Then it was conversations with my Guide Bri Silk and coach Dan Atkins that had me turn it around, and it wasn’t easy. I knew deep down, I couldn’t end it on that note. There’s more I want to give back to my team. I’m grateful for their support and the team we have. I haven’t run now for months. Running is what I love because as runners know, it’s free, literally.
While I still have sight, my vision is becoming more tunnelled. It’s like a slow motion movie with someone turning the lights down.
And my hearing? Well without what I call my ‘ears’ my hearing aids, I am almost at the point of silence. It’s very quiet.

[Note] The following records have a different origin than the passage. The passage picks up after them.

Relaxed structures: P63mc GaN(11-20) on P63/mmc K3P(10-10)

2 cells of GaN(11-20) on 1 of K3P(10-10), with [1-100] along [1-210]; the film is strained by +2.4% and −3.8% in the plane and +0.4% along its normal. The learned potential PET-MAD placed the film on the substrate, for up to three pairs of terminations. DFT then relaxed up to 6 Å on each side of the interface, with the rest of the substrate held and the rest of the film rigid, and the same atoms of each slab alone.

The interface (48 Ga, 30 K, 48 N and 10 P atoms), relaxed in r2SCAN+rVV10:
136
Lattice="5.6418 0 0 0 9.967 0 0 0 57.6" pbc="T T F"
K 2.826 7.478 7.191
K 5.64 0.736 8.719
K 5.637 4.244 8.71
P 5.631 7.471 8.961
P 2.815 2.488 10.339
K 2.814 5.769 10.51
K 2.818 9.175 10.517
K 5.638 2.49 12.01
K 0 7.466 12.175
K 2.821 0.808 13.745
K 2.821 4.175 13.745
P 2.821 7.475 13.745
P 0 2.492 15.373
K 0 5.792 15.373
K 0 9.159 15.373
K 2.821 2.492 17.002
K 2.821 7.475 17.002
K 0 0.808 18.631
K 0 4.175 18.631
P 0 7.475 18.631
P 2.821 2.492 20.259
K 2.821 5.792 20.259
K 2.821 9.159 20.259
K 0 2.492 21.888
K 0 7.475 21.888
K 2.821 0.808 23.516
K 2.821 4.175 23.516
P 2.821 7.475 23.516
P 0 2.492 25.145
K 0 5.792 25.145
K 0 9.159 25.145
K 2.847 2.779 26.839
K 2.786 7.53 26.835
K 5.566 0.956 28.03
P 5.579 7.739 28.355
K 0.293 4.508 28.768
P 2.735 2.75 30.056
K 2.444 9.213 30.166
K 3.568 5.855 30.425
K 5.209 1.444 31.147
Ga 2.47 2.509 32.455
N 2.622 0.593 32.803
N 0.67 3.123 32.867
N 2.559 5.687 32.879
N 0.65 8.158 32.899
Ga 0.872 4.911 33.088
Ga 2.343 7.466 33.216
Ga 0.964 9.928 33.283
N 3.476 3.095 34.322
Ga 3.525 0.131 34.428
Ga 5.353 2.604 34.421
Ga 3.522 4.999 34.404
N 5.374 0.675 34.511
N 5.365 5.627 34.456
Ga 5.337 7.542 34.454
N 3.517 8.158 34.522
Ga 2.544 2.582 35.966
N 2.557 5.62 36.04
Ga 0.685 0.083 36.123
N 2.546 0.651 36.053
N 0.672 3.142 36.054
Ga 0.685 5.059 36.081
Ga 2.548 7.546 36.112
N 0.678 8.117 36.073
Ga 3.492 0.099 37.646
Ga 5.364 2.585 37.642
N 3.49 3.126 37.618
Ga 3.49 5.047 37.642
N 5.354 0.657 37.67
N 5.355 5.631 37.653
Ga 5.363 7.554 37.66
N 3.508 8.135 37.669
Ga 0.673 0.083 39.243
N 2.541 0.647 39.243
Ga 2.547 2.575 39.243
N 0.681 3.139 39.243
Ga 0.673 5.067 39.243
N 2.541 5.631 39.243
Ga 2.547 7.559 39.243
N 0.681 8.122 39.243
Ga 3.494 0.083 40.84
N 5.362 0.647 40.84
Ga 5.368 2.575 40.841
N 3.502 3.139 40.841
Ga 3.494 5.067 40.84
N 5.362 5.631 40.84
Ga 5.368 7.559 40.841
N 3.502 8.122 40.841
Ga 0.673 0.083 42.437
N 2.541 0.647 42.437
Ga 2.547 2.575 42.438
N 0.681 3.139 42.438
Ga 0.673 5.067 42.437
N 2.541 5.631 42.437
Ga 2.547 7.559 42.438
N 0.681 8.122 42.438
Ga 3.494 0.083 44.035
N 5.362 0.647 44.035
Ga 5.368 2.575 44.035
N 3.502 3.139 44.035
Ga 3.494 5.067 44.035
N 5.362 5.631 44.035
Ga 5.368 7.559 44.035
N 3.502 8.122 44.035
Ga 0.673 0.083 45.632
N 2.541 0.647 45.632
Ga 2.547 2.575 45.633
N 0.681 3.139 45.633
Ga 0.673 5.067 45.632
N 2.541 5.631 45.632
Ga 2.547 7.559 45.633
N 0.681 8.122 45.633
Ga 3.503 0.077 47.202
N 5.371 0.64 47.233
Ga 5.36 2.568 47.203
N 3.492 3.132 47.232
Ga 3.503 5.061 47.202
N 5.371 5.624 47.233
Ga 5.36 7.552 47.203
N 3.492 8.115 47.232
N 2.542 0.65 48.82
N 0.678 3.141 48.822
N 2.542 5.634 48.82
N 0.678 8.125 48.822
Ga 0.693 0.08 48.864
Ga 2.529 2.571 48.863
Ga 0.693 5.063 48.864
Ga 2.529 7.555 48.863
Ga 5.178 2.458 50.191
Ga 3.686 4.95 50.19
Ga 5.178 7.441 50.191
Ga 3.686 9.934 50.19
N 5.39 0.657 50.428
N 3.473 3.149 50.428
N 5.39 5.64 50.428
N 3.473 8.133 50.428

The strained slab of P63mc GaN(11-20) alone (48 Ga and 48 N atoms), relaxed in r2SCAN+rVV10:
96
Lattice="5.6418 0 0 0 9.967 0 0 0 30.72" pbc="T T F"
N 2.557 0.681 6.578
N 0.652 3.173 6.579
N 2.557 5.664 6.578
N 0.652 8.156 6.579
Ga 2.362 2.487 6.796
Ga 0.847 4.978 6.795
Ga 2.362 7.47 6.796
Ga 0.847 9.962 6.795
Ga 3.504 0.105 8.136
Ga 5.347 2.597 8.137
Ga 3.504 5.089 8.136
Ga 5.347 7.581 8.137
N 5.353 0.676 8.181
N 3.498 3.168 8.181
N 5.353 5.66 8.181
N 3.498 8.152 8.181
Ga 0.674 0.101 9.794
N 2.542 0.666 9.773
Ga 2.535 2.593 9.794
N 0.667 3.157 9.774
Ga 0.674 5.084 9.794
N 2.542 5.649 9.773
Ga 2.535 7.576 9.794
N 0.667 8.141 9.774
Ga 3.488 0.105 11.365
N 5.352 0.671 11.372
Ga 5.362 2.597 11.366
N 3.498 3.163 11.372
Ga 3.488 5.089 11.365
N 5.352 5.655 11.372
Ga 5.362 7.58 11.366
N 3.498 8.146 11.372
Ga 0.667 0.106 12.961
N 2.535 0.67 12.961
Ga 2.541 2.597 12.961
N 0.674 3.161 12.961
Ga 0.667 5.089 12.961
N 2.535 5.653 12.961
Ga 2.541 7.581 12.961
N 0.674 8.145 12.961
Ga 3.488 0.106 14.558
N 5.356 0.67 14.558
Ga 5.361 2.597 14.559
N 3.495 3.161 14.559
Ga 3.488 5.089 14.558
N 5.356 5.653 14.558
Ga 5.361 7.581 14.559
N 3.495 8.145 14.559
Ga 0.667 0.106 16.155
N 2.535 0.67 16.155
Ga 2.541 2.597 16.156
N 0.674 3.161 16.156
Ga 0.667 5.089 16.155
N 2.535 5.653 16.155
Ga 2.541 7.581 16.156
N 0.674 8.145 16.156
Ga 3.488 0.106 17.753
N 5.356 0.67 17.753
Ga 5.361 2.597 17.753
N 3.495 3.161 17.753
Ga 3.488 5.089 17.753
N 5.356 5.653 17.753
Ga 5.361 7.581 17.753
N 3.495 8.145 17.753
Ga 0.667 0.106 19.35
N 2.535 0.67 19.35
Ga 0.667 5.089 19.35
N 2.535 5.653 19.35
Ga 2.541 2.597 19.351
N 0.674 3.161 19.351
Ga 2.541 7.581 19.351
N 0.674 8.145 19.351
Ga 3.496 0.099 20.92
Ga 5.354 2.591 20.921
Ga 3.496 5.083 20.92
Ga 5.354 7.574 20.921
N 5.364 0.662 20.951
N 3.486 3.154 20.951
N 5.364 5.646 20.951
N 3.486 8.138 20.951
N 2.536 0.672 22.538
N 0.672 3.163 22.54
N 2.536 5.656 22.538
N 0.672 8.147 22.54
Ga 0.686 0.102 22.582
Ga 2.522 2.594 22.581
Ga 0.686 5.086 22.582
Ga 2.522 7.577 22.581
Ga 5.172 2.48 23.91
Ga 3.679 4.973 23.908
Ga 5.172 7.464 23.91
Ga 3.679 9.956 23.908
N 5.383 0.679 24.146
N 3.467 3.171 24.146
N 5.383 5.663 24.146
N 3.467 8.155 24.146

Every run I do (which is always confined to a road or laps of a park), my senses do come alive. I feel the sun on my face, I see the vastAustralian bright blue sky and the contrast of the green in the trees – it is bliss.
In a sense, the light is turning back on in that I feel everything is heightened. Losing my eyesight has intensified my gratitude for every moment. Losing senses almost heightens your awareness of stillness, and there's solitude in that.
I did this video for Hoka One One Australia about 2 months ago, right before I got injured. The irony of the timing. Then after seeing my Physio Rick yesterday, I thought now was the time to post it. Rick confirmed that tomorrow, after months of rehab I am taking my first steps back to running.
The road to Tokyo. 388 days to go. 388 days to cherish.
To Dan and Bri, thank you. And to Leah Gilbert, my counsellor and performance mentor - thank you.